BUENOS AIRES, Argentina (AP) — Argentina has put a new 2,000-peso bill into circulation as the country endures one of the world’s highest inflation rates that has decimated the value of the local currency.
The new bank note is worth double the previous highest bill in circulation, but is still worth only $8.21 at the official exchange rate and $4.08 at black-market rates. Stringent capital controls mean that access to the official foreign exchange market is extremely limited, and the peso is worth far less in parallel markets.
With an annual inflation rate that hit 109% in April, retail businesses and banks have been complaining about the difficulties of operating when the highest bill in circulation is of such little real value.
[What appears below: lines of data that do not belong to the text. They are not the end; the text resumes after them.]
Zn3HfRh8 (space group P3m1)
functional: PBEsol
volume: 15.0 Å³ per atom

TiTaSi (space group I4/mmm, No. 139)
functional: PBEsol
volume: 16.2 Å³ per atom

Mo2TaNbAs6 (space group Cm, No. 8), under 3 GPa
functional: HISS
volume: 17.4 Å³ per atom

TaW3Se8 (space group P-6m2, No. 187)
functional: GFN1-xTB (tight binding)
volume: 18.7 Å³ per atom

CdIn2SiO6 (space group R3, No. 146)
functional: PBEsol
volume: 11.2 Å³ per atom

Zr2IrRu3 (space group R-3m, No. 166), (0001)-plane biaxial strain: +1.5%
functional: PBEsol
volume: 16.4 Å³ per atom

Sr2FeCuO4 (space group C2/m, No. 12), under 4.5 GPa
functional: rigid-ion Morse (force field)
remark: doubtful: it relaxed to a cell whose proportions differ from the given one's by over 8%
volume: 13.5 Å³ per atom

Kr (krypton) (space group Fm-3m, No. 225)
functional: r2SCAN+D3(BJ)
volume: 46.3 Å³ per atom

TiMnO4 (space group P21/c, No. 14), (001)-plane biaxial strain: -2%
functional: SevenNet-0 (machine-learned potential)
volume: 10.0 Å³ per atom

L12 NbRu3, -1.2% uniaxial deformation along [110]
functional: r²SCAN
volume: 14.5 Å³ per atom

C20H18 (space group C2, No. 5)
functional: SevenNet-0+D3(BJ) (machine-learned potential)
volume: 8.6 Å³ per atom
experiment: volume 9.16 Å³/atom (130 K, diffraction)

LiH3O2 (space group C2/m, No. 12), (001)-plane biaxial strain: -0.75%
functional: HSE06+D3
volume: 7.2 Å³ per atom
experiment: unstrained LiH3O2 (C2/m): volume 7.59 Å³/atom (diffraction)

Ba3Fe2CuO8 (space group Pmmm, No. 47)
functional: PBEsol
volume: 12.8 Å³ per atom

LaY3Zn3Ga (space group R-3m, No. 166), R-3m chemical order, 50% hetero-pairs
functional: r²SCAN
volume: 23.8 Å³ per atom

thortveitite-type zinc pyrovanadate
functional: PET-OMAD-S (machine-learned potential)
volume: 12.0 Å³ per atom
experiment: volume 12.71 Å³/atom (diffraction)

B4Al2PSb5 (space group P3m1, No. 156)
functional: PBEsol
volume: 20.0 Å³ per atom

ZnGaNO (space group Pca21), -1.5% uniaxial strain along [100]
functional: PET-OMat-S (machine-learned potential)
volume: 12.0 Å³ per atom

TaNbRu2Cu4 (space group Pmm2, No. 25)
functional: PET-OMAD-S (machine-learned potential)
volume: 13.5 Å³ per atom

ScPtCoCu (space group Pmmm, No. 47)
functional: rMS-RPBEl
volume: 14.2 Å³ per atom

MoWTl2O8 (space group Immm)
functional: PBEsol
volume: 13.2 Å³ per atom

MnPtNi4 (space group Cmmm, No. 65)
functional: r²SCAN
volume: 11.9 Å³ per atom

RhCu2Al4 (space group Cmmm, No. 65), (001)-plane biaxial strain: -2%
functional: PBEsol
volume: 13.9 Å³ per atom

Hf4CoP (space group P4/mcc, No. 124)
functional: r²SCAN
volume: 17.7 Å³ per atom

AuSbSe (space group C2/m, No. 12), under 4 GPa
functional: BEEF-vdW
volume: 25.0 Å³ per atom

ScZrTaO6 (space group P42nm), at 20 GPa
functional: PBEsol
volume: 11.1 Å³ per atom

Ba5V5O14 (space group P-3m1, No. 164), under 4 GPa
functional: PET-OMat-S (machine-learned potential)
volume: 14.6 Å³ per atom

MgCdGe2P3As (space group P1, No. 1)
functional: PBEsol
volume: 22.7 Å³ per atom

GeHfO3 (space group Pm-3m, No. 221), under 6 GPa
functional: PBEsol
volume: 13.0 Å³ per atom

Zn4STe3 (space group P3m1, No. 156)
functional: PBEsol
volume: 25.7 Å³ per atom

In3O (space group P6322, No. 182)
functional: MS0
volume: 20.6 Å³ per atom

HfMoS3Te (space group P3m1, No. 156)
functional: rev-vdW-DF2
volume: 21.1 Å³ per atom

WRh7 (space group Fm-3m)
functional: mBEEF
volume: 13.7 Å³ per atom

People paying bills with wads of cash has become a common sight and ATMs regularly run out of money, particularly on weekends and holidays.
A large sector of Argentina’s economy is informal so cash payments remain common.
The Central Bank said in a news release that while the process of digitizing payments is advancing, the 2,000-peso bill will “improve the functioning of ATMs and, at the same time, optimize the transport of cash.”
The new bill pays homage to the country’s public health system and features the portraits of doctors Cecilia Grierson, the country’s first female doctor, and Ramón Carrillo, the first health minister.
The distribution of the new bills is expected to be gradual as banks receive them.
Consumer prices rose 8.4% in April compared to the previous month, with inflation reaching 32% in the first four months of the year, according to the state-run INDEC statistics agency
Economic consultancies expect May inflation to be even higher and estimate an inflation rate of at least 130% for the year.